Tuesday, March 07, 2006

DAY 2: Wuhan

When I walked out of the Wudakou flophouse at around 6 in the morning it was still dark and there were small piles of garbage burning in the gutters. I went to Jonas' student apartment, on the 13th floor of a big apartment complex that was for everything like a big New York housing project, including the fact that there were no lights on in the hallways. We stuffed all the gear into a van, and a security guard tried to stop us because he thought we were stealing stuff. On the way to Beijing West Station there was a quick stop to pick up some newly pressed CDs. Otherwise it was just baggy eyes and the sun rising over the dusky urban sprawl, and then the mad crush at the train station, and then into hard sleeper berths stacked three high but comfortable, where everyone crashed immediately.

It was over 1200 km to Wuhan, straight south over pancake flat plains, and from Beijing we first entered Hubei, a province that wraps around the city in three directions. Cell phones went off as we crossed the provincial border, with messages telling people they had transferred to a new service provider. This happened periodically throughout the day, and you could use it to guage progress. Hebei was a land of dirt and dust, a stretch of beige crumbly walls and old industrial collectives where slogans and advertisements were painted on the masonry. Altogether, it looked like a place where you didn't want to stop. The next province, Henan, got greener and fields surrounded the tracks. I slept a lot but still remember passing two nuclear power plants.

Wuhan is in Hubei, where hills started to rise out of the countryside. We rolled in at 9pm and went straight to the gig in taxis, passing dozens of bare concrete husks that would soon be 30 or 40-story buildings. Most streets in Wuhan are covered in 2mm of dust and look like modern ghost towns of square apartment blocks. The Left Eye bar was located on one of these and very near the main gate of Wuhan University, the #5 college in China. We walked through the front door with kids shaking our hands - fuck yeah it's good to be in a band! - and were ushered to a back room with a mahjhong table where we stowed our stuff and the guys got ready.

The gig was solid, another crowd of 150 or so, and the leadup band, SMZD, was fun, fast black leather punk. And after it was over, everyone left pretty quickly. They were all kids. But one local I'd been talking to, a nice agricultural engineering student named Fu Tian, suggested another place to go. "You'll like it," he said, buying me a RMB5 big bottle of Snow beer, the local piss. So I told the band I was buggering off as they went in search of vegetarian food, and we hopped in a cab for Vox, which was virtually unidentifiable on the 2nd or 3rd floor of some anonymouse building in another deserted street somewhere, and then I walked in.

It was like the cafe scene from Star Wars, and I was like Holy shit, what are so many black people doing in Wuhan?! I asked one smiling black girl at the bar where she was from and she answered "Jamaica."
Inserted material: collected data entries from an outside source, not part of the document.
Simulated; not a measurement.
{"formula": "AuSnNb2S4", "space_group": "P-3m1", "property": "relaxed structure and formation energy", "method": {"name": "r²SCAN", "program": "dft", "known_error": "On compounds other than oxides and halides in our tests, it missed measured formation enthalpies by 0.06 eV per atom and volumes by 1.6% on average. Its competing phases and elements may have used any of our builds. Put on one zero, their energies agreed within 0.13 meV per atom in nine of ten, but about one magnetic run in fifty ended in another state."}, "notes": ["A learned potential took the relaxation's first steps, and DFT finished it. No distortion of lower symmetry was looked for, except any that an order of spins or orbitals brings, so the crystal may be unstable against one.", "The values with spin–orbit coupling rest on a further run, with no atom moved. All the others leave it out.", "The hull is built from a list of measured and predicted phases of these elements, in the same method. Most of those were relaxed by a learned potential and then loosely by DFT, which in a few left the potential's cell as it was.", "In our tests the cohesive energies of 22 transition metals missed by 0.4 eV per atom on average, and a compound carries its elements' errors in proportion.", "The states at the Fermi level are averaged over about 0.1 eV.", "A label such as S1 counts that element's sites, in the structure's order.", "Our list of phases has no other structure of this formula, so none was compared."], "values": {"formation_energy_eV_per_atom": -0.97, "energy_above_hull_meV_per_atom": 25, "cohesive_energy_eV_per_atom": 4.89, "band_gap_eV": 0.0, "states_at_fermi_level_per_eV_per_atom": 0.22, "unenhanced_sommerfeld_coefficient_mJ_per_K2_per_mol_of_atoms": 0.52, "density_g_per_cm3": 6.54, "volume_Å3_per_atom": 19.98, "magnetic_order": "none", "formation_energy_with_spin_orbit_eV_per_atom": -0.965, "band_gap_with_spin_orbit_eV": 0.0, "states_at_fermi_level_with_spin_orbit_per_eV_per_atom": 0.19, "dimensions_of_bonding": 3, "is_polar": false, "nearest_neighbours_Å": {"Au–S": 2.32, "Nb–S": 2.47, "Sn–S": 2.81}, "neighbours": {"Au": "2 S at 2.32 Å (180° apart)", "Sn": "2 S at 2.81 Å (180° apart) and 6 Sn at 3.35 Å", "Nb": "6 S (3 at 2.47 and 3 at 2.48 Å) and 6 Nb at 3.35 Å [NbS₆ trigonal prism]", "S1": "1 Au at 2.32 Å and 3 Nb at 2.47 Å", "S2": "3 Nb at 2.48 Å and 1 Sn at 2.81 Å"}, "shortest_distances_of_other_pairs_Å": {"Au–Au": 3.35}, "lowest_mixture_of_other_formulas": [{"formula": "SnNb3S6", "space_group": "P6_322", "share_of_atoms": 0.833, "formation_energy_eV_per_atom": -1.182, "structure_is_from": "the Materials Project"}, {"formula": "AuSn", "space_group": "P6_3/mmc", "share_of_atoms": 0.083, "formation_energy_eV_per_atom": -0.13, "structure_is_from": "the Materials Project"}, {"formula": "Au", "share_of_atoms": 0.083}], "energy_above_that_mixture_meV_per_atom": 25}, "structure": {"cell": {"a": 3.351, "c": 16.434}, "sites": [["Au", "1a", 0, 0, 0], ["Sn", "1b", 0, 0, 0.5], ["Nb", "2d", "1/3", "2/3", 0.2348], ["S", "2c", 0, 0, 0.1411], ["S", "2c", 0, 0, 0.3287]], "relaxed_in": "r²SCAN", "before_relaxation": {"source": "a calculated one from the Open Quantum Materials Database", "space_group": "P-3m1", "cell": {"a": 3.354, "c": 16.549}, "sites": [["Au", "1a", 0, 0, 0], ["Sn", "1b", 0, 0, 0.5], ["Nb", "2d", "1/3", "2/3", 0.2353], ["S", "2c", 0, 0, 0.1416], ["S", "2c", 0, 0, 0.3296]]}}, "notes_on_the_results": {"notes": ["Through its 6 S, Nb shares edges with 6 Nb. That count leaves out Au and Sn.", "The formation energy is relative to fcc Au, grey Sn, bcc Nb and orthorhombic S₈.", "No lower state came from starting with parallel spins. The first, coarse run had moments, which died in the relaxation."]}, "run_times": {"relaxation_and_ground_state": ["The learned potential PET-MAD, first guess at the structure, which DFT may not use (8 atoms): 11 s on 4 vCPUs (AMD EPYC).", "r²SCAN single point, 5 runs (8 atoms): from 8 s (324 k-points, light settings) to 13 s (324 k-points, spin-polarised, light settings) on 4 vCPUs (AMD EPYC), summing to 54 s.", "r²SCAN relaxation, 3 runs (8 atoms): from 8 s (576 k-points, 4 steps) to 10 s (288 k-points, spin-polarised, 5 steps) on 16 vCPUs (AMD EPYC), summing to 28 s.", "r²SCAN single point with band energies (8 atoms, 288 k-points, bands at 172 k-points): 8 s on 16 vCPUs (AMD EPYC).", "r²SCAN single point with density of states (8 atoms, 144 k-points, 1,152-point k-mesh for the density of states): 17 s on 4 vCPUs (AMD EPYC).", "r²SCAN+SOC single point with density of states (8 atoms, 144 k-points, 1,152-point k-mesh for the density of states): 14 s on 16 vCPUs (AMD EPYC).", "Together these used 19 vCPU-minutes."]}}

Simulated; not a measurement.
{"fragment": "CCHCHCCCO", "formula": "C6H2O", "face": "Mo(111)", "about": "Part of a network of reactions for the thermal atomic layer deposition of Mo on itself. The slab was cut from the crystal at rev-vdW-DF2's lattice (a = 3.149 Å), and is 9.7 Å thick, with its lowest 50% of atoms held. In rev-vdW-DF2 its surface energy is 8% above that of the lowest face that was tried, (110). In rev-vdW-DF2's tests of this slab with Cl, CO and an adatom, a finer k-mesh than the energies' moved an energy of adsorption by up to 0.03 eV (1.5%), a wider cell (where the site was the same) by 0.010 eV (0.6%), and more held layers by 0.06 eV (3.7%), where the percentages are of those energies' mean size.", "method": "Plane-wave PAW DFT. rev-vdW-DF2 made the structures and vibrations, from starts that learned potentials proposed, and r²SCAN+rVV10, optB88-vdW and RPBE are single points on those structures. optB88-vdW is close kin to rev-vdW-DF2, so their agreement shows little, and RPBE has no dispersion, so it binds large fragments too weakly. A star marks what is adsorbed. Each fragment is alone in its cell on a clean face, where a film that grows is crowded and rough. Energies are electronic, with no zero-point energy unless they say so. The slab is Mo84, with its lowest 42 atoms held, in a cell of 1.20 nm² by 25 Å, with a dipole correction. Its k-mesh is 2×2 shifted for structures and 3×3 shifted for energies, which are extrapolated from a Gaussian smearing of 0.2 eV. Each energy had a search for lower electronic states. rev-vdW-DF2's also tested for a magnet, and the other methods have spin only where it found one. Free molecules and solids were relaxed in rev-vdW-DF2 too, in cells and meshes of their own, and each method has one cutoff for them and the slab. Atoms count as bonded within 1.22 times the sum of their covalent radii plus 0.1 Å, and hollows of different stacking aren't told apart.", "search": "The learned potential PET-MAD relaxed 112 starts, which were made by docking it at random sites. It then tried 96 changes to the lowest. Another learned potential relaxed 144 more starts. DFT relaxed 5 of the proposed structures.", "known_errors": ["Against 9 binding energies of H, O and small molecules on Ru, Rh and Ir, derived from measurements, the mean absolute error was 0.33 eV (29% of the mean size) in rev-vdW-DF2, 0.49 (43%) in r²SCAN+rVV10, 0.33 (29%) in optB88-vdW and 0.29 (25%) in RPBE. In rev-vdW-DF2, all of them were too strong. RPBE's error is mostly that of NH₃ and two alkanes, which it binds too weakly or not at all. In rev-vdW-DF2, 7 differences between them of over 0.2 eV (0.61 on average) were 25% off, and 100% had the right sign. So rev-vdW-DF2 missed our pass mark (0.2 eV and 25%, with differences under 50% off and 85% right in sign). Trends between faces are barely tested. No measured case had a halogen, a precursor or a large ligand, or was on Mo or a compound.", "A random 75 early fragments were searched again, about three times as hard and from another seed. In rev-vdW-DF2 that found a state over 0.1 eV lower (3% of a mean formation energy) in 6 of them, by at most 0.8 eV. The larger ones among them had had about 50 to 65 starts on PET-MAD, where later ones have 112."], "first_starts_that_became_something_else_on_PET-MAD": {"CCHCHCCC* + O*": 3, "cyclo[CCH(CCCO)CH]*": 2, "cyclo[C(O)CCCHCHC]*": 1, "cyclo[C(CO)CCHCHC]*": 1}, "formation_energy_eV": {"reaction": "6 CH4(g) + H2O(g) → CCHCHCCCO* + 12 H2(g)", "rev-vdW-DF2": 5.18, "r²SCAN+rVV10": 5.93, "optB88-vdW": 5.39, "RPBE": 7.52, "range": "2.34 eV, 39% of their mean size (0.75 eV without RPBE)", "signs": "agree"}, "in_rev-vdW-DF2": {"bonded": "C to 4 Mo (×2); C to 1 Mo; C to 2 Mo (×2); C to 3 Mo; O to 1 Mo", "bonds_to_the_slab_Å": {"C1–Mo(s)": [2.2, 2.22, 2.23, 2.24], "C2–Mo(s)": [2.23], "C4–Mo(s)": [2.53, 2.55], "C6–Mo(s)": [2.08, 2.21], "C7–Mo(s)": [2.18, 2.21, 2.41], "C8–Mo(s)": [2.27, 2.37, 2.4, 2.43], "O9–Mo(s)": [2.03]}, "own_bonds_Å": {"C1–C2": 1.44, "C2–H3": 1.1, "C2–C4": 1.46, "C4–H5": 1.1, "C4–C6": 1.45, "C6–C7": 1.45, "C7–C8": 1.44, "C8–O9": 1.35}, "bader_charge_e": -3.05, "bader_charges_e": {"C1": -0.87, "C2": -0.16, "H3": 0.04, "C4": -0.17, "H5": 0.04, "C6": -0.41, "C7": -0.58, "C8": 0.12, "O9": -1.05}, "work_function_eV": {"clean": 4.27, "with_it": 4.4}, "d_band_centre_of_the_bonded_atoms_when_clean_eV": -0.17, "largest_move_of_a_slab_atom_Å": 0.19, "wavenumbers_cm-1": "189 217 249 286 296 326 350 387 404 443 472 479 531 644 705 747 800 817 940 1039 1111 1172 1267 1272 1318 2964 2990", "poses_and_their_eV_above_it_on_the_structures_mesh": [["C to 4 Mo (×2); C to 1 Mo; C to 2 Mo (×2); C to 3 Mo; O to 1 Mo", 0.0], ["C to 4 Mo (×2); C to 1 Mo (×2); C to 2 Mo; C to 3 Mo; O to 1 Mo", 0.31], ["C to 4 Mo (×2); C to 1 Mo; C to 2 Mo (×2); C to 3 Mo; O to 1 Mo", 0.32], ["C to 4 Mo (×3); C to 1 Mo; C to 2 Mo; O to 1 Mo", 0.38], ["C to 4 Mo (×3); C to 1 Mo; C to 2 Mo (×2); O to 1 Mo", 0.41]], "structure_Å": "C1 0.00 0.00 0.55; C2 -0.84 0.25 1.70; H3 -0.40 0.71 2.59; C4 -2.27 -0.02 1.73; H5 -2.84 0.59 2.45; C6 -2.94 -1.20 1.23; C7 -4.31 -1.17 0.75; C8 -5.59 -1.84 0.81; O9 -5.87 -2.84 1.67; Mo(s) -0.56 -0.66 -1.46; Mo(s) 1.22 1.38 -0.69; Mo(s) -1.35 1.71 0.10; Mo(s) 1.90 -1.07 0.05; Mo(s) -3.08 -0.08 -0.67; Mo(s) -2.15 -2.74 0.06; Mo(s) -4.75 -2.13 -1.42; Mo(s) -5.70 0.41 0.07; Mo(s) -7.30 -1.58 -0.66; Mo(s) -6.36 -4.04 0.12"}, "run_times": ["a search for a fragment's poses with the learned potential PET-MAD (93 atoms): 1,198 s on 16 vCPUs (Intel Xeon).", "relaxations with a learned potential, and not DFT (93 atoms): 22 s on one shared H100.", "rev-vdW-DF2 relaxation of a slab, 6 runs (84 to 93 atoms): 71 to 329 s each on 16 vCPUs (AMD EPYC, Intel Xeon).", "rev-vdW-DF2 single point on a slab, with a search for lower electronic states, 3 runs (84 to 93 atoms): 55 to 929 s each on 16 vCPUs (AMD EPYC, Intel Xeon).", "r²SCAN+rVV10 single point on a slab, with a search for lower electronic states, 2 runs (84 to 93 atoms): 183 to 662 s each on 16 vCPUs (AMD EPYC, Intel Xeon).", "optB88-vdW single point on a slab, with a search for lower electronic states, 2 runs (84 to 93 atoms): 70 to 81 s each on 16 vCPUs (AMD EPYC, Intel Xeon).", "RPBE single point on a slab, with a search for lower electronic states, 2 runs (84 to 93 atoms): 66 to 168 s each on 16 vCPUs (AMD EPYC, Intel Xeon).", "rev-vdW-DF2 force constants of an adsorbate by finite differences in the DFT code, 2 runs (93 atoms): 767 to 1,024 s each on 16 vCPUs (AMD EPYC, Intel Xeon)."]}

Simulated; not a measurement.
{"material": "amorphous Ta₃₆Al₃₅Hf₂₉ oxide", "nominal_atomic_percent": {"Al": 11.65, "Hf": 9.65, "O": 66.72, "Ta": 11.98}, "how_its_cells_were_made": "The learned potential PET-MAD-S 1.6 cooled 6 melts of about 102 atoms (starting temperature 4200 to 4500 K) at 92 to 99 K/ps, with its pressure corrected to DFT's, to 45% of their starting temperature, and then to 300 K in a few ps. VASP, in r²SCAN+rVV10 without spin, then relaxed each glass's atoms and volume at 0 K. Springs kept the hot anions from pairing. So fast a quench leaves more disorder than a real glass has, and the composition may really crystallise or unmix.", "cell": "Number 1 of 6. One cell's values scatter about the glass's.", "atoms_in_the_cell": {"Al": 12, "Hf": 10, "O": 68, "Ta": 12}, "structure": {"method": "A learned potential's quench, last relaxed in r²SCAN+rVV10 by our DFT code.", "cubic_cell_side_angstrom": 10.827, "positions_angstrom": {"Al": [[8.0, 5.55, 4.07], [1.74, 2.45, 8.32], [3.96, 2.79, 5.2], [0.99, 0.98, 5.31], [9.22, 2.68, 0.19], [4.17, 7.43, 2.68], [7.77, 10.61, 0.23], [4.35, 7.73, 7.68], [1.17, 3.11, 0.53], [3.45, 6.12, 5.39], [5.16, 10.51, 10.75], [0.39, 1.17, 2.48]], "Hf": [[6.75, 6.34, 8.83], [0.37, 6.94, 4.85], [7.05, 8.07, 1.56], [7.06, 10.22, 7.73], [10.79, 3.91, 5.11], [10.3, 8.73, 2.16], [9.33, 7.86, 9.72], [2.75, 4.69, 2.65], [10.76, 9.67, 7.39], [1.2, 6.21, 8.05]], "O": [[7.81, 1.31, 7.11], [7.3, 3.97, 4.24], [6.19, 8.31, 7.49], [8.44, 4.14, 0.82], [0.25, 7.76, 6.97], [2.92, 1.35, 5.42], [1.13, 8.71, 0.81], [1.28, 0.46, 0.94], [10.18, 0.59, 8.44], [4.0, 5.99, 3.7], [0.58, 2.34, 6.81], [4.6, 4.54, 1.38], [4.85, 7.16, 9.33], [8.28, 8.82, 3.01], [5.21, 7.23, 1.21], [3.29, 8.93, 2.83], [6.33, 9.92, 1.17], [6.62, 10.47, 9.66], [7.41, 9.69, 5.58], [2.19, 7.28, 5.16], [9.91, 10.8, 2.74], [8.82, 9.26, 8.18], [3.9, 3.21, 3.53], [9.12, 3.09, 9.23], [0.38, 5.36, 6.4], [1.49, 0.1, 3.66], [2.24, 0.56, 8.78], [1.52, 10.44, 6.37], [6.33, 2.82, 1.93], [6.25, 5.23, 10.47], [1.14, 4.81, 1.09], [1.88, 4.3, 8.18], [4.21, 9.9, 5.41], [0.6, 7.14, 2.73], [0.87, 2.61, 9.78], [2.39, 6.68, 10.03], [3.5, 2.43, 7.72], [9.71, 5.39, 4.24], [3.6, 9.71, 10.62], [5.57, 2.32, 5.67], [8.61, 6.51, 8.42], [8.98, 9.37, 0.48], [4.76, 7.21, 5.95], [3.61, 4.39, 5.88], [10.01, 0.17, 5.69], [0.34, 2.17, 4.08], [0.05, 6.45, 9.72], [7.84, 1.08, 4.14], [2.61, 2.82, 1.48], [5.72, 8.16, 3.49], [4.69, 1.34, 0.19], [4.42, 0.74, 2.85], [9.03, 3.23, 6.09], [7.47, 6.76, 5.22], [5.68, 4.95, 7.75], [3.33, 9.13, 7.83], [1.44, 4.83, 4.09], [9.83, 7.14, 0.91], [3.19, 6.29, 7.48], [3.86, 4.47, 9.8], [7.41, 7.57, 10.43], [2.9, 6.54, 1.54], [0.54, 9.19, 9.26], [8.23, 1.36, 0.38], [10.25, 8.73, 4.41], [7.33, 6.05, 2.48], [10.58, 2.48, 1.38], [5.21, 0.23, 7.54]], "Ta": [[4.12, 6.08, 10.76], [3.88, 4.31, 7.89], [3.41, 0.04, 7.17], [3.32, 10.43, 3.85], [6.27, 8.12, 5.28], [4.5, 2.33, 1.75], [7.36, 2.43, 5.31], [8.91, 10.25, 4.31], [6.77, 4.57, 1.34], [1.81, 10.18, 10.4], [9.51, 2.11, 7.75], [0.96, 6.68, 0.67]]}}, "density": {"method": "The volume that VASP's r²SCAN+rVV10 gave after the learned potential's quench.", "known_error": "It was 4% from the measured density (root mean square) in 45 oxide glasses and dense films.", "g_per_cm3": 7.02}, "thermal_conductivity": {"method": "Calculated by the harmonic theory of Allen and Feldman, in r²SCAN+rVV10 without spin, by our plane-wave PAW DFT code. That relaxed the cell's atoms again at its volume, to 0.003 eV/Å, and found its force constants by perturbation theory, at 500 eV and Γ. They were interpolated to 4×4×4 wavevectors, with the long-ranged forces of the Born charges. A mode's diffusivity sums its couplings to the others by the heat flux, and we gave that sum's delta function a Gaussian's standard deviation of 1.2 meV, which is four spacings of the lower half of the modes. The modes have Bose–Einstein statistics, and the structure is frozen at every temperature. Anharmonicity, the long free paths of sound waves, any electrons' heat and a film's interfaces are left out.", "known_error": "It usually reads low, and it failed its check on films. For about 55 bulk oxide glasses at room temperature, it gave a median 0.8 of the measured value, and 0.65 to 1.1 for eight in ten. About a quarter of those were measured as diffusivities, which we multiplied by our own heat capacities. For 19 oxide and nitride films the median was 0.8 too, but that range was 0.5 to 1.6, and it predicted the changes between one laboratory's films no better than assuming none. In–Zn and In–Ga–Zn oxides read 0.45 to 0.75, and no oxide of Hf or Zr could be checked. Other temperatures are nearly unchecked, and the cold values can be much lower still, as Si₃N₄'s was at 100 K.", "at_300_k_w_per_m_k": 0.764, "along_x_y_and_z_at_300_k_w_per_m_k": [0.744, 0.763, 0.784], "by_temperature_w_per_m_k": {"100 K": 0.353, "150 K": 0.501, "200 K": 0.615, "250 K": 0.7, "300 K": 0.764, "400 K": 0.847, "500 K": 0.895, "600 K": 0.924}}, "dielectric_response": {"method": "Perturbation theory in r²SCAN+rVV10 by our DFT code, on a shifted 2×2×2 mesh, with the ions' part from the harmonic modes at Γ. One soft mode can dominate that part in a cell.", "known_error": "These weren't themselves checked against measurements. In 356 oxide cells both constants were a median 2% above those of a method in VASP, whose static constant erred by about 25% against measured oxides. That one was 1.6 to 1.8 times too high for five of nine films with much La or Zr, and only 0.4 to 0.6 of the four highest measured constants, those of Nb₂O₅, SrTa₂O₆, LaLuO₃ and a bismuth borate.", "electronic_dielectric_constant": 3.84, "static_dielectric_constant": 16.0, "mean_born_charges_e": {"Al": 3.13, "Hf": 4.98, "O": -2.26, "Ta": 5.51}}, "run_times": ["r²SCAN+rVV10 relaxation, perturbation theory with a field and Allen–Feldman sums in our DFT code (102 atoms): 643 s on 16 vCPUs (AMD EPYC)."]}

The place was full of Jamaicans, Africans, white North Americans, local rockers and students, and the DJ was pumping calypso, zouk, and non-pop hip hop. There was one girl on the dancefloor with a positively pneumatic butt, the kind that can jerk in about 12 different directions by itself without the rest of the body having to move. This was the proverbial Love Shack. Fu Tian kept buying me beers, as his friend, a pint-sized rocker, got the special musicians' price of RMB3, and I turned each and everyone to the heavens to honor the Merciful Buddha of Random Parties amidst the Vast Wastes that had brought me here.

In the course of the evening, a question had developed to how big Wuhan is. The taxi driver from the train station had told me, MaD's girlfriend, and two of the Swedes that the population was 8 million, to which they said, "Basically, that's Sweden." But the number I believe came from an English teacher from Oregon I met at Vox. He said 10.9 million, adding that it was a "shithole;" according to Fu Tian, Wuhan's mayor was recently quoted as saying the city is the "biggest village in China." This came at 3 in the morning when we were standing in the middle of a six lane road, which was the best way to flag a taxi in the middle of the night in Wuhan. And fortunately it only took about 10 minutes.